What you should do:
Nothing may differ between your reply and the listing that follows.

Given material:
▬▬▬▬▬▬▬▬▬▬

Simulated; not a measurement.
{"formula": "Fe4Rh3Pt", "space_group": "Pmma", "property": "orbital make-up of the electronic states", "method": {"name": "r²SCAN, with Löwdin's projections of the states", "program": "our DFT code", "known_error": "In our tests on 61 crystals, our DFT code and VASP agreed within 0.05 eV on a centre and 1 point on a share nine times in ten, but another choice of orbitals often changes a share by 10 to 60% of itself, and typically moves a centre by 0.1 eV, or by 0.3 for an early metal's d and 0.7 for a metal's p."}, "notes": ["Our DFT code projects the states on free atoms' orbitals, made orthogonal by Löwdin's method, and our own script averages over energy, so counts and shares are approximate.", "A shell's centre is the mean energy of the middle 80% of its filled states, over all its element's atoms, and its marks are the means around their 10% and 90% points. Its count includes its share of the bonds, so a formally empty shell has one too.", "Energies are from the Fermi level, and states are counted down to −12 eV. A shell may have gaps between its marks, so its centre is a mean and needn't be a level. Weight in a distant band can pull a mark far out, and the centre too.", "Densities of states are of both spins, and are converged to about 5%, except beside narrow peaks and in dips. Those at the Fermi level are averaged over about 0.1 eV, so beside a steep edge they take in its tail.", "The rest of the states lies in shells that aren't named, such as most elements' outer s, or in no orbital, as between the atoms. Most metals' empty p shells aren't projected on, so their neighbours' counts and shares take in part of that weight.", "These states are calculated without spin–orbit coupling, which would split Pt 5d.", "The remaining notes are on the crystal's structure and ground state.", "r²SCAN puts the magnetic metals Cr, Fe and Co too low in energy beside many of their compounds, so one that has been made can seem unstable, most of all where that element is among its competing phases.", "The magnetic orders were compared without spin–orbit coupling, which is strong on Rh, and can change which is lowest.", "r²SCAN can give a metal moments that are too large, or that the real one lacks, and can choose the wrong order."], "structure": {"cell": {"a": 8.595, "b": 5.835, "c": 4.334}, "sites": [["Fe", "4g", 0, 0.2497, 0], ["Fe", "4k", 0.25, 0.2476, 0.4567], ["Rh", "2c", 0, 0, 0.5], ["Rh", "2e", 0.25, 0, 0.9651], ["Rh", "2f", 0.25, 0.5, 0.9468], ["Pt", "2d", 0, 0.5, 0.5]], "relaxed_in": "r²SCAN", "starting_structure": "a calculated one from the Alexandria database"}, "values": {"filled_shells": {"Fe 3d": {"electrons_per_atom": 6.4, "centre_eV": -3.83, "lower_mark_eV": -5.8, "upper_mark_eV": -1.3}, "Rh 4d": {"electrons_per_atom": 8.4, "centre_eV": -3.16, "lower_mark_eV": -5.5, "upper_mark_eV": -1.4}, "Pt 5d": {"electrons_per_atom": 9.0, "centre_eV": -4.2, "lower_mark_eV": -6.1, "upper_mark_eV": -1.8}}, "states_at_the_fermi_level_per_eV_per_atom": 0.77, "mean_states_per_eV_per_atom_in_ranges_from_the_fermi_level": {"−1.5 to 0 eV": 0.63, "−0.3 to 0 eV": 0.69, "0 to 0.3 eV": 0.88, "0 to 1.5 eV": 1.14}, "shares_at_the_fermi_level_percent": {"Fe 3d": 69, "Rh 4d": 16, "Pt 5d": 5, "the rest": 11}, "states_at_the_fermi_level_per_eV_per_atom_of_its_element": {"Fe 3d": 1.06, "Rh 4d": 0.32, "Pt 5d": 0.28}}, "ground_state": {"method": "r²SCAN", "program": "our DFT code", "energy_above_hull_meV_per_atom": 45, "magnetic_order": "ferromagnetic"}, "notes_on_the_results": {"notes": ["Within 1.5 eV of the Fermi level the density of states, per eV and atom and averaged over about 0.1 eV, is highest (1.33) at +0.80 eV. Within 1.5 eV of the Fermi level it is lowest (0.16) at −0.65 eV."]}, "run_times": {"this_property": ["Our DFT code, r²SCAN single point with density of states (16 atoms, 192 k-points, 1,320-point k-mesh for the density of states, spin-polarised): 2.8 min on 16 vCPUs (Intel Xeon)."]}}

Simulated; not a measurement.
{"formula": "Mg(ClO4)2·2H2O", "space_group": "C2/m", "property": "band gap", "method": {"name": "HSE06, without phonons or spin–orbit coupling, but for the values that name the coupling", "program": "dft"}, "notes": ["HSE06's band edges were sought on its k-mesh, at points where the ground state's bands lie at or near their edges, and where its own levels pointed to a narrower gap. So a place that symmetry doesn't fix is usually taken from those bands, and is only rough.", "Coordinates of k are in the reciprocal axes of the conventional cell."], "values": {"band_gap_eV": 7.83, "gap_type": "indirect", "valence_top_at": "near k = (0.36, 0, 0.42)", "conduction_bottom_at": "Γ", "least_direct_gap_eV": 7.86, "least_direct_gap_at": "Γ", "band_gap_with_spin_orbit_eV": 7.83}, "structure": {"cell": {"a": 13.952, "b": 5.232, "c": 5.235, "beta": 108.27}, "sites": [["Mg", "2a", 0, 0, 0], ["H", "8j", 0.1539, 0.1484, 0.8249], ["Cl", "4i", 0.3754, 0, 0.6743], ["O", "4i", 0.1207, 0, 0.8675], ["O", "4i", 0.3244, 0, 0.8736], ["O", "4i", 0.3062, 0, 0.4061], ["O", "8j", 0.0598, 0.2756, 0.2922]], "relaxed_in": "r²SCAN+rVV10", "starting_structure": "a calculated one from the Materials Project"}, "ground_state": {"method": "r²SCAN+rVV10", "program": "dft", "energy_above_hull_meV_per_atom": 47, "band_gap_eV": 6.45, "magnetic_order": "none"}, "notes_on_the_results": {"notes": ["Spin–orbit coupling doesn't change the gap in r²SCAN on this structure, and so is taken not to change HSE06's."], "on_the_method": {"known_error": "In our tests on 19 crystals other than halides to which it gave over 6 eV, HSE06 missed the measured gap, mostly an edge of absorption, by 0.65 eV on average, and was usually too narrow."}}, "run_times": {"this_property": ["HSE06 single point with band energies (17 atoms, 32 k-points, bands at 5 k-points): 11 s on 16 vCPUs (AMD EPYC).", "r²SCAN single point (17 atoms, 60 k-points): 9 s on 4 vCPUs (AMD EPYC).", "r²SCAN single point (17 atoms, 200 k-points): 8 s on 16 vCPUs (AMD EPYC).", "r²SCAN single point with band energies (17 atoms, 60 k-points, bands at 115 k-points): 7 s on 16 vCPUs (AMD EPYC).", "r²SCAN single point with band energies (17 atoms, 60 k-points, bands at 21 k-points): 11 s on 4 vCPUs (AMD EPYC).", "r²SCAN+SOC single point with band energies (17 atoms, 60 k-points, with a search for the band edges over many further k-points): 11 s on 16 vCPUs (AMD EPYC).", "Together these used 11 vCPU-minutes.", "Of these, the runs added for a study of the band edges with spin–orbit coupling (methods run: r²SCAN, r²SCAN+SOC) used 8.3 vCPU-minutes.", "A calculation may also rest on runs that weren't added for it."]}}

▬▬▬▬▬▬▬▬▬▬

Solved exercise:
Simulated; not a measurement.
{"formula": "Fe4Rh3Pt", "space_group": "Pmma", "property": "orbital make-up of the electronic states", "method": {"name": "r²SCAN, with Löwdin's projections of the states", "program": "our DFT code", "known_error": "In our tests on 61 crystals, our DFT code and VASP agreed within 0.05 eV on a centre and 1 point on a share nine times in ten, but another choice of orbitals often changes a share by 10 to 60% of itself, and typically moves a centre by 0.1 eV, or by 0.3 for an early metal's d and 0.7 for a metal's p."}, "notes": ["Our DFT code projects the states on free atoms' orbitals, made orthogonal by Löwdin's method, and our own script averages over energy, so counts and shares are approximate.", "A shell's centre is the mean energy of the middle 80% of its filled states, over all its element's atoms, and its marks are the means around their 10% and 90% points. Its count includes its share of the bonds, so a formally empty shell has one too.", "Energies are from the Fermi level, and states are counted down to −12 eV. A shell may have gaps between its marks, so its centre is a mean and needn't be a level. Weight in a distant band can pull a mark far out, and the centre too.", "Densities of states are of both spins, and are converged to about 5%, except beside narrow peaks and in dips. Those at the Fermi level are averaged over about 0.1 eV, so beside a steep edge they take in its tail.", "The rest of the states lies in shells that aren't named, such as most elements' outer s, or in no orbital, as between the atoms. Most metals' empty p shells aren't projected on, so their neighbours' counts and shares take in part of that weight.", "These states are calculated without spin–orbit coupling, which would split Pt 5d.", "The remaining notes are on the crystal's structure and ground state.", "r²SCAN puts the magnetic metals Cr, Fe and Co too low in energy beside many of their compounds, so one that has been made can seem unstable, most of all where that element is among its competing phases.", "The magnetic orders were compared without spin–orbit coupling, which is strong on Rh, and can change which is lowest.", "r²SCAN can give a metal moments that are too large, or that the real one lacks, and can choose the wrong order."], "structure": {"cell": {"a": 8.595, "b": 5.835, "c": 4.334}, "sites": [["Fe", "4g", 0, 0.2497, 0], ["Fe", "4k", 0.25, 0.2476, 0.4567], ["Rh", "2c", 0, 0, 0.5], ["Rh", "2e", 0.25, 0, 0.9651], ["Rh", "2f", 0.25, 0.5, 0.9468], ["Pt", "2d", 0, 0.5, 0.5]], "relaxed_in": "r²SCAN", "starting_structure": "a calculated one from the Alexandria database"}, "values": {"filled_shells": {"Fe 3d": {"electrons_per_atom": 6.4, "centre_eV": -3.83, "lower_mark_eV": -5.8, "upper_mark_eV": -1.3}, "Rh 4d": {"electrons_per_atom": 8.4, "centre_eV": -3.16, "lower_mark_eV": -5.5, "upper_mark_eV": -1.4}, "Pt 5d": {"electrons_per_atom": 9.0, "centre_eV": -4.2, "lower_mark_eV": -6.1, "upper_mark_eV": -1.8}}, "states_at_the_fermi_level_per_eV_per_atom": 0.77, "mean_states_per_eV_per_atom_in_ranges_from_the_fermi_level": {"−1.5 to 0 eV": 0.63, "−0.3 to 0 eV": 0.69, "0 to 0.3 eV": 0.88, "0 to 1.5 eV": 1.14}, "shares_at_the_fermi_level_percent": {"Fe 3d": 69, "Rh 4d": 16, "Pt 5d": 5, "the rest": 11}, "states_at_the_fermi_level_per_eV_per_atom_of_its_element": {"Fe 3d": 1.06, "Rh 4d": 0.32, "Pt 5d": 0.28}}, "ground_state": {"method": "r²SCAN", "program": "our DFT code", "energy_above_hull_meV_per_atom": 45, "magnetic_order": "ferromagnetic"}, "notes_on_the_results": {"notes": ["Within 1.5 eV of the Fermi level the density of states, per eV and atom and averaged over about 0.1 eV, is highest (1.33) at +0.80 eV. Within 1.5 eV of the Fermi level it is lowest (0.16) at −0.65 eV."]}, "run_times": {"this_property": ["Our DFT code, r²SCAN single point with density of states (16 atoms, 192 k-points, 1,320-point k-mesh for the density of states, spin-polarised): 2.8 min on 16 vCPUs (Intel Xeon)."]}}

Simulated; not a measurement.
{"formula": "Mg(ClO4)2·2H2O", "space_group": "C2/m", "property": "band gap", "method": {"name": "HSE06, without phonons or spin–orbit coupling, but for the values that name the coupling", "program": "dft"}, "notes": ["HSE06's band edges were sought on its k-mesh, at points where the ground state's bands lie at or near their edges, and where its own levels pointed to a narrower gap. So a place that symmetry doesn't fix is usually taken from those bands, and is only rough.", "Coordinates of k are in the reciprocal axes of the conventional cell."], "values": {"band_gap_eV": 7.83, "gap_type": "indirect", "valence_top_at": "near k = (0.36, 0, 0.42)", "conduction_bottom_at": "Γ", "least_direct_gap_eV": 7.86, "least_direct_gap_at": "Γ", "band_gap_with_spin_orbit_eV": 7.83}, "structure": {"cell": {"a": 13.952, "b": 5.232, "c": 5.235, "beta": 108.27}, "sites": [["Mg", "2a", 0, 0, 0], ["H", "8j", 0.1539, 0.1484, 0.8249], ["Cl", "4i", 0.3754, 0, 0.6743], ["O", "4i", 0.1207, 0, 0.8675], ["O", "4i", 0.3244, 0, 0.8736], ["O", "4i", 0.3062, 0, 0.4061], ["O", "8j", 0.0598, 0.2756, 0.2922]], "relaxed_in": "r²SCAN+rVV10", "starting_structure": "a calculated one from the Materials Project"}, "ground_state": {"method": "r²SCAN+rVV10", "program": "dft", "energy_above_hull_meV_per_atom": 47, "band_gap_eV": 6.45, "magnetic_order": "none"}, "notes_on_the_results": {"notes": ["Spin–orbit coupling doesn't change the gap in r²SCAN on this structure, and so is taken not to change HSE06's."], "on_the_method": {"known_error": "In our tests on 19 crystals other than halides to which it gave over 6 eV, HSE06 missed the measured gap, mostly an edge of absorption, by 0.65 eV on average, and was usually too narrow."}}, "run_times": {"this_property": ["HSE06 single point with band energies (17 atoms, 32 k-points, bands at 5 k-points): 11 s on 16 vCPUs (AMD EPYC).", "r²SCAN single point (17 atoms, 60 k-points): 9 s on 4 vCPUs (AMD EPYC).", "r²SCAN single point (17 atoms, 200 k-points): 8 s on 16 vCPUs (AMD EPYC).", "r²SCAN single point with band energies (17 atoms, 60 k-points, bands at 115 k-points): 7 s on 16 vCPUs (AMD EPYC).", "r²SCAN single point with band energies (17 atoms, 60 k-points, bands at 21 k-points): 11 s on 4 vCPUs (AMD EPYC).", "r²SCAN+SOC single point with band energies (17 atoms, 60 k-points, with a search for the band edges over many further k-points): 11 s on 16 vCPUs (AMD EPYC).", "Together these used 11 vCPU-minutes.", "Of these, the runs added for a study of the band edges with spin–orbit coupling (methods run: r²SCAN, r²SCAN+SOC) used 8.3 vCPU-minutes.", "A calculation may also rest on runs that weren't added for it."]}}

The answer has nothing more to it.